What the exercise asks: Only the lines from the one containing "charge of O [e] |" through the one containing "P63/mmc, No. 194" should be printed, exactly as they appear below, with both ends included.

::::::::

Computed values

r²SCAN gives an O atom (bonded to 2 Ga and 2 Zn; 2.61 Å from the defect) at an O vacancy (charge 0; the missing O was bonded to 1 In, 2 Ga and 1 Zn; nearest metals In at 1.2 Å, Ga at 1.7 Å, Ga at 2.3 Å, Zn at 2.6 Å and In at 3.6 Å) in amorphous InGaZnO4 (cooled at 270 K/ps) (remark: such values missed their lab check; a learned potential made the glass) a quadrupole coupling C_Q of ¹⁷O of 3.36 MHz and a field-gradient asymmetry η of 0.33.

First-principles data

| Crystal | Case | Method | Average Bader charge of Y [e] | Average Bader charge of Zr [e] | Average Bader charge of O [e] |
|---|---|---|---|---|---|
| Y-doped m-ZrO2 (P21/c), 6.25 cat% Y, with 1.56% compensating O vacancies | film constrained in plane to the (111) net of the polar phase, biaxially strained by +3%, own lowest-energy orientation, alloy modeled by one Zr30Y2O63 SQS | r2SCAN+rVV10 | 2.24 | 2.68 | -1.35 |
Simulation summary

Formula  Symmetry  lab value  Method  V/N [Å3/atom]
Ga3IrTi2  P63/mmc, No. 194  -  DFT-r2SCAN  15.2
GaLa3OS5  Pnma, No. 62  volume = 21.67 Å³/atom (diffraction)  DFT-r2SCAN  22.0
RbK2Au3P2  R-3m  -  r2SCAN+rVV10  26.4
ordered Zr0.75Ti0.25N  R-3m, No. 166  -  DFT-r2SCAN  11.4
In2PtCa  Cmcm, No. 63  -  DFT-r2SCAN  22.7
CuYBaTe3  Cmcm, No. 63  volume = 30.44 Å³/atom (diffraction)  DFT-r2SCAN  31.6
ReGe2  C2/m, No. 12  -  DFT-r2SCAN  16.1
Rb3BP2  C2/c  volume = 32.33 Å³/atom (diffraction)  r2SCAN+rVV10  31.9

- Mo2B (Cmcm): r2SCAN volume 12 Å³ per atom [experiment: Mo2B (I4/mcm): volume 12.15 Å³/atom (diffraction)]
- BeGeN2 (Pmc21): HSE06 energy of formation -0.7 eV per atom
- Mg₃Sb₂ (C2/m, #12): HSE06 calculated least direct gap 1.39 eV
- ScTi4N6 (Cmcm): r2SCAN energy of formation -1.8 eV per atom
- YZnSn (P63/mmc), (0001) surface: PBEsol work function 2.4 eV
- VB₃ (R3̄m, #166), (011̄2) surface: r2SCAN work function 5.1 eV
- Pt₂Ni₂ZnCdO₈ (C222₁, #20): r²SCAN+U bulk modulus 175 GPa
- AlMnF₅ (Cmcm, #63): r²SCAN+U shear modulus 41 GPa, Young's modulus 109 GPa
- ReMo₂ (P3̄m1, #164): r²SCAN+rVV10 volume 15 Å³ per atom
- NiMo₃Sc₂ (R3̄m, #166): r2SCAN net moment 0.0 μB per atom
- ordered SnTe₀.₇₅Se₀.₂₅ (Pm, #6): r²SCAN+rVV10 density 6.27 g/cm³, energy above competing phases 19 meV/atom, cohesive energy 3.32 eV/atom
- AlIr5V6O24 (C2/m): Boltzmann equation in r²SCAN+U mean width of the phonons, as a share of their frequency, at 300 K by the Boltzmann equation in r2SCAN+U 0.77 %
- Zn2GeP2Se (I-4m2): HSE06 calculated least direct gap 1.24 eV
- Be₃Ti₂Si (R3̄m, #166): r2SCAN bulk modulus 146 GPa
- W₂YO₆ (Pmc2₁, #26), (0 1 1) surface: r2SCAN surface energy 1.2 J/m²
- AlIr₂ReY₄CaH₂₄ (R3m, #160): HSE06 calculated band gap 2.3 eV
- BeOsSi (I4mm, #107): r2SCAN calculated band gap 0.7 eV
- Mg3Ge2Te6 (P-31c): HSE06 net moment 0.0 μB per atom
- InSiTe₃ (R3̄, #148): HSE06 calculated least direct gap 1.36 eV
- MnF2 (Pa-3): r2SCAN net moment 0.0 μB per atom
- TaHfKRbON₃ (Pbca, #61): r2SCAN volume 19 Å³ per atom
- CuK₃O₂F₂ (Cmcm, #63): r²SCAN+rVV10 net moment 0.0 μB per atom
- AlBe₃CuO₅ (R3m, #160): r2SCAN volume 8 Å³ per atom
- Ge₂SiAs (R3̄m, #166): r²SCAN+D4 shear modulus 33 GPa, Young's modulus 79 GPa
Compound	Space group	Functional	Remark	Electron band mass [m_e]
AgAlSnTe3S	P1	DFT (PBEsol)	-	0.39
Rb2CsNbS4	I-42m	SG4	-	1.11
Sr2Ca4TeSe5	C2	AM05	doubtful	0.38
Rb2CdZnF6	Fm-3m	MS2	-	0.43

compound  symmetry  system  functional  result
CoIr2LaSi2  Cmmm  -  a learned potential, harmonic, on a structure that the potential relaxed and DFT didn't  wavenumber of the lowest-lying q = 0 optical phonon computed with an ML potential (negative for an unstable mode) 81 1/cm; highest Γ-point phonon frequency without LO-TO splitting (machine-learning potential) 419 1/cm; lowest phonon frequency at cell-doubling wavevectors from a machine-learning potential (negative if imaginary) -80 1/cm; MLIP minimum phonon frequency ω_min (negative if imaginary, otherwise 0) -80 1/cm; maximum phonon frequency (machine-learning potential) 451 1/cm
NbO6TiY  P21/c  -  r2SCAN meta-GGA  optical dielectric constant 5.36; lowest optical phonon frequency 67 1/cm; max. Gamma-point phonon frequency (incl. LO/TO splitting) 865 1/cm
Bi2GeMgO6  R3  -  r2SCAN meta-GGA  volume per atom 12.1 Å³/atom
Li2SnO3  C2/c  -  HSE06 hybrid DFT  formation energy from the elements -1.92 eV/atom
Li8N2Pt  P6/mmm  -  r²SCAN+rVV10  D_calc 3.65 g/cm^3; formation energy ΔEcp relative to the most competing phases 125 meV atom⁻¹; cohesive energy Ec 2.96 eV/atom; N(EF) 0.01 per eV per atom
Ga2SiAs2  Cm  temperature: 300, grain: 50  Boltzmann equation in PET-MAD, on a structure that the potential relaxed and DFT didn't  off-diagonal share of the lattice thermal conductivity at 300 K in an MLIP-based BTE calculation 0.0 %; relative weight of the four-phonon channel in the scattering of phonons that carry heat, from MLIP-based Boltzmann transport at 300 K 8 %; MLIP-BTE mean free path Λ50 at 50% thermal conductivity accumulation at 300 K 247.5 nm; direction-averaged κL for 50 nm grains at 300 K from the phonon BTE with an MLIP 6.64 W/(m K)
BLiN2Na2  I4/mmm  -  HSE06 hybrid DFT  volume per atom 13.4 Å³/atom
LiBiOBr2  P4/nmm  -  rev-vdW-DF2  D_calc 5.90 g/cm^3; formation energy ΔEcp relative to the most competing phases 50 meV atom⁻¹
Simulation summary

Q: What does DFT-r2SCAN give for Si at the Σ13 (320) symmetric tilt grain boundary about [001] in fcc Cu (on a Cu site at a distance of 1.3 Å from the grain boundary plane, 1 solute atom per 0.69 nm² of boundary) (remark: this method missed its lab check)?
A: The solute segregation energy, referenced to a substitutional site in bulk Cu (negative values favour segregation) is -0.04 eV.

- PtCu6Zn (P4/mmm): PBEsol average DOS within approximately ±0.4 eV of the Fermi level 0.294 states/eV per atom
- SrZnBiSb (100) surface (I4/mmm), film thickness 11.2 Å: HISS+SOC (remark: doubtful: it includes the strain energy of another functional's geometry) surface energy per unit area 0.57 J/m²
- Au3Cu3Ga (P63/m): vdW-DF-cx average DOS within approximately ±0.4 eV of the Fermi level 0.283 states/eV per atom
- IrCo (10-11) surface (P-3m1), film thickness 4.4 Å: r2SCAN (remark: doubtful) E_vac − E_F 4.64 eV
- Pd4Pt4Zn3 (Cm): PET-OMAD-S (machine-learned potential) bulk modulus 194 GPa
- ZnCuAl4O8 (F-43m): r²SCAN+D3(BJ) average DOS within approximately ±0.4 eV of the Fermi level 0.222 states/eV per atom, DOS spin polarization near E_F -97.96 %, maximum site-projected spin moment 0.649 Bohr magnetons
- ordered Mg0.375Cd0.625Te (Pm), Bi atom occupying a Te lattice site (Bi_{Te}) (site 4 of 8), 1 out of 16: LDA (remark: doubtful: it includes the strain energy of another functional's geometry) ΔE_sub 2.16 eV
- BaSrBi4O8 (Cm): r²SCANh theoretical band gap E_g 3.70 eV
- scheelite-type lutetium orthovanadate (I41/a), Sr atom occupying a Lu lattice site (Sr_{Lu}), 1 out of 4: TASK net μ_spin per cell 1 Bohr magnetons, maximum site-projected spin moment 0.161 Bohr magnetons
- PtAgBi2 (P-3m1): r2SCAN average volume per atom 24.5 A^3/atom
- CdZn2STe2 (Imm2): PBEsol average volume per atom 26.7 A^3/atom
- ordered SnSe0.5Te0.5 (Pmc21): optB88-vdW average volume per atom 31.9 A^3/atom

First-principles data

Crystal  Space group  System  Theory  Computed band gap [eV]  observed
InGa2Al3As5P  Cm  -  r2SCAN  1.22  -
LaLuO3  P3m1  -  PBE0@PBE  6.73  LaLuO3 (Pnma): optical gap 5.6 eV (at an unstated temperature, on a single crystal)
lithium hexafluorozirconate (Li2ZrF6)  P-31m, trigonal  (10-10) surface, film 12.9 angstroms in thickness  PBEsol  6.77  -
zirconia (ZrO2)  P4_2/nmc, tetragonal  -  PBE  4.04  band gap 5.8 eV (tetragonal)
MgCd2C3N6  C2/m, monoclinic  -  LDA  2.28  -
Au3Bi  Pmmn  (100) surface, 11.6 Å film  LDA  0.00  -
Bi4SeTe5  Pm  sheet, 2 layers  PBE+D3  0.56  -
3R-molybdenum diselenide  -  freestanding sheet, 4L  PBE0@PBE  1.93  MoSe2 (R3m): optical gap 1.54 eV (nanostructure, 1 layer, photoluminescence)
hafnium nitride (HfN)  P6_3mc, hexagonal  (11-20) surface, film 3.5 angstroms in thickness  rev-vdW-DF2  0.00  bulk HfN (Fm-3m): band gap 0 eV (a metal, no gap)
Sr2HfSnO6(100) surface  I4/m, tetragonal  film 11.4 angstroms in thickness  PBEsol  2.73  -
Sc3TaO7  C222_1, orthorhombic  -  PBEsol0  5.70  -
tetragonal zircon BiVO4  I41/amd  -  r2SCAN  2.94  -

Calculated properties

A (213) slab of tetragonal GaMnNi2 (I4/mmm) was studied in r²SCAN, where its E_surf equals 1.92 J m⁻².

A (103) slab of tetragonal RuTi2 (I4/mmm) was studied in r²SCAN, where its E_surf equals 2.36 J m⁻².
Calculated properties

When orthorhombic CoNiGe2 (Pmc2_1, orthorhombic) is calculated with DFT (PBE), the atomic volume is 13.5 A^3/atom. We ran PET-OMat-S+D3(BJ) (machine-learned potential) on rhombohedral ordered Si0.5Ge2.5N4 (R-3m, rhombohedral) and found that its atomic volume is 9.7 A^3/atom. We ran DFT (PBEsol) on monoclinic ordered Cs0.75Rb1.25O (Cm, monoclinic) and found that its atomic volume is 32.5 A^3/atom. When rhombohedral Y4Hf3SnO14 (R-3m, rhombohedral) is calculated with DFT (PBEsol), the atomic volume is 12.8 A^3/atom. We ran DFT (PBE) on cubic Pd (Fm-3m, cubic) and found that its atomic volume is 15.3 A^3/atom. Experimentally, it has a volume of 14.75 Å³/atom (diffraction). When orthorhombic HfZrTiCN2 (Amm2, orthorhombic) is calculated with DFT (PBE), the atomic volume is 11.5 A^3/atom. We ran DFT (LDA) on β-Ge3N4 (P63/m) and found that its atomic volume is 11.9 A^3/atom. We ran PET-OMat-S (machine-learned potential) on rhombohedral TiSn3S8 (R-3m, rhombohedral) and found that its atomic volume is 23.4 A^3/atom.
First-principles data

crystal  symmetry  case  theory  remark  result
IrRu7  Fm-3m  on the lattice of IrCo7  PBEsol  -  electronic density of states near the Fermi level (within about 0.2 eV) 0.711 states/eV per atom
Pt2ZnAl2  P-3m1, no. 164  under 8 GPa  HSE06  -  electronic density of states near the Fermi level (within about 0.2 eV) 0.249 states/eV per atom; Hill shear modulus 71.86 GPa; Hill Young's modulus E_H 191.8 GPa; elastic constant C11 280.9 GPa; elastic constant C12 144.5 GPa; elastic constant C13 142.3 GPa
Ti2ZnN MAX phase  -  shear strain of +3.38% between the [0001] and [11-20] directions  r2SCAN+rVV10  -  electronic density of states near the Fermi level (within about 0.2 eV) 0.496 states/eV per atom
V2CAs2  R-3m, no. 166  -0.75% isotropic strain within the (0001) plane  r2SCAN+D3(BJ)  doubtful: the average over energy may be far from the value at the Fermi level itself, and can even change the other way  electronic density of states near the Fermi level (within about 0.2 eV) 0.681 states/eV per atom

::::::::

Task solution:
| Crystal | Case | Method | Average Bader charge of Y [e] | Average Bader charge of Zr [e] | Average Bader charge of O [e] |
|---|---|---|---|---|---|
| Y-doped m-ZrO2 (P21/c), 6.25 cat% Y, with 1.56% compensating O vacancies | film constrained in plane to the (111) net of the polar phase, biaxially strained by +3%, own lowest-energy orientation, alloy modeled by one Zr30Y2O63 SQS | r2SCAN+rVV10 | 2.24 | 2.68 | -1.35 |
Simulation summary

Formula  Symmetry  lab value  Method  V/N [Å3/atom]
Ga3IrTi2  P63/mmc, No. 194  -  DFT-r2SCAN  15.2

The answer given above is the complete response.